I agree totally with your statement. It's sad that some of the craft brewers have gotten into the business just to sell mediocre beer. I'm amazed when I go to some of these places to try their beer myself and talk to people that rave about the beer that I wouldn't even admit I brewed. But the stellar ones out there make up for them, and there's plenty out there.
I'm just glad I brew my own too, so I don't need to be disappointed with the entire craft industry because of a few bad ones.
I agree, too. Budweiser is popular for a reason. Marketing works. If it works for disgusting mainstream quasi-beers, it also works for craft beers that are just as bad. I believe there are tons of people out there who have a bizarre desire to be seen drinking craft beer, even though they can't tell PBR from peach Nehi. Give your brewery a clever name, pay for eye-catching labels, hype your bad beer as though there were something special about it, and hipsters will buy it. Craft beer entrepreneurs know these things, and some are putting time-tested marketing methods to work.
Most people can't tell good beer from bad. This will always be true. Most people will buy anything the masses or a person they admire tells them is good. A lot of people can't be taught to recognize and like good beer, but anyone can follow a herd.
If people will drink a fake craft beer made cheaply, why bother improving it? It's already doing what it's supposed to do: earning money. People bought Killian's Red, which was like Coors with dye in it. It gets good reviews on Beer Advocate, which tells you something about Beer Advocate.
The principle applies to everything. I saw a bunch of videos about pizzerias in New Haven, Connecticut. Youtubers who claimed to be pizza experts raved and said it was unbelievably good. People, including at least one celebrity, brag about being given a special phone number for placing orders quickly, like it's an honor to be allowed to give someone money. As a person who makes pizza frequently, I was curious because I thought the pizza had to be really great in order to impress so many people.

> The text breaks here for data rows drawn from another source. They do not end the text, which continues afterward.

First-principles data

| Crystal | System | Method | Remark | Result |
|---|---|---|---|---|
| bare (010) surface of NiSi (space group Pnma, b < a and b < c) | O atom (bonded to O, and to Si of the surface; one of 2 alike) of intact adsorbed O2, coverage 0.89 per nm² | r2SCAN ΔSCF on r2SCAN+rVV10 geometries | its lab check passed, but had no case like this; the thin slab distorts; the surface is metastable, as it has a lower form; at best metastable, as a reacted form is lower | O 1s BE (vs. EF, one-point calibration to experiment) 530.87 eV |
| amorphous SiO2 with 4.1 OH per nm² | O atom (in C8H20HfO4; bonded to C and Hf; one of 3 alike) of reacted Hf(OEt)4 (split into C6H15HfO3 (on O) and C2H5O (on Si)), coverage 0.34 per nm² | r2SCAN ΔSCF on r2SCAN+rVV10 geometries | its lab check passed, but had no case like this; one small patch, and a learned potential made the glass; the surface is metastable, as it has a lower form; other products may be lower | O 1s core-electron binding energy (CEBE) from the adsorbate-free substrate's vacuum level on a scale anchored to one measured line 536.29 eV; EB(O 1s) − EB(substrate O 1s) -1.92 eV; initial-state part of BE(O 1s) − BE(substrate O 1s) -1.44 eV; relaxation contribution to the O 1s chemical shift with respect to the substrate peak -0.48 eV |
| amorphous InGaZnO4 with 6.9 OH per nm² | surface O atom (bonded to 2 H and In; donating an H bond to Cl, donating an H bond to O; 0.3 Å above the adsorbate-free surface's top heavy atom) beside intact adsorbed HfCl4, coverage 0.86 per nm² | HSE06 ΔSCF on r2SCAN+rVV10 geometries | its lab check passed, but had no case like this; one small patch, and a learned potential made the glass; the surface is metastable, as it has a lower form; a bond of the surface opens | O 1s core-electron binding energy (CEBE) from the adsorbate-free substrate's vacuum level on a scale anchored to one measured line 537.82 eV; EB(O 1s) − EB(substrate O 1s) 3.28 eV |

I told my best friend about it, and he said he had eaten at these hyped pizzerias more than once when passing through for business. He knows pizza. He taught me how to make pizza. He said they were was "okay." Not especially good. If they had been anything special, he would have been able to tell. He says my pizza is better.
Then there's the Peter Luger steakhouse in Brooklyn. An unbelievable dump with terrible service and steaks just like the ones every other steakhouse serves, except Peter Luger serves them on worn-out tables you literally couldn't give to Goodwill and surrounds them with other food that is of institutional quality. People get furious when you criticize this place, because the herd instinct dominates their brains. It got some inexplicable stellar reviews decades ago, and the reputation has carried it since. It's hard to imagine anything more they could do to drive people away, but they flock to it.
Someone here will probably get mad at me for criticizing it, but I know what I experienced. When I was there, it was freezing outside, and every time someone came in, a blast of cold air went through the place. Customers were wearing overcoats. Not only were there no tablecloths; there was no finish on the tables or the floor. The bread came from a bag. I ordered a Coke, and they brought me a hot 6-1/2 ounce bottle and a small glass with a few cubes of ice that were melting fast. The steak was great, except that they cut it up for me without being asked, like I was a six-year-old.
A steak alone can't justify a restaurant's existence. Anyone who can't make a great steak has no business owning a stove. It's as hard as making toast. People still insist there is something magical about Peter Luger's anointed steers.
Lawry's is also pretty bad, but it has mythical status anyway. My wife and I went to Lawry's and Ruth's in Singapore. Lawry's gave us thin, cool slices of tough, underseasoned prime rib, which is amazing, given the name of the restaurant and the fact that Lawry's sells seasoning. They served it with canned peas and mashed potatoes that tasted like they came from a box. The creme brulee was a combination of lumps and egg soup. Ruth's, on the other hand, was great. Not as good as food cooked at home, but very nice.
It's not the steak that makes you rich. It's the sizzle.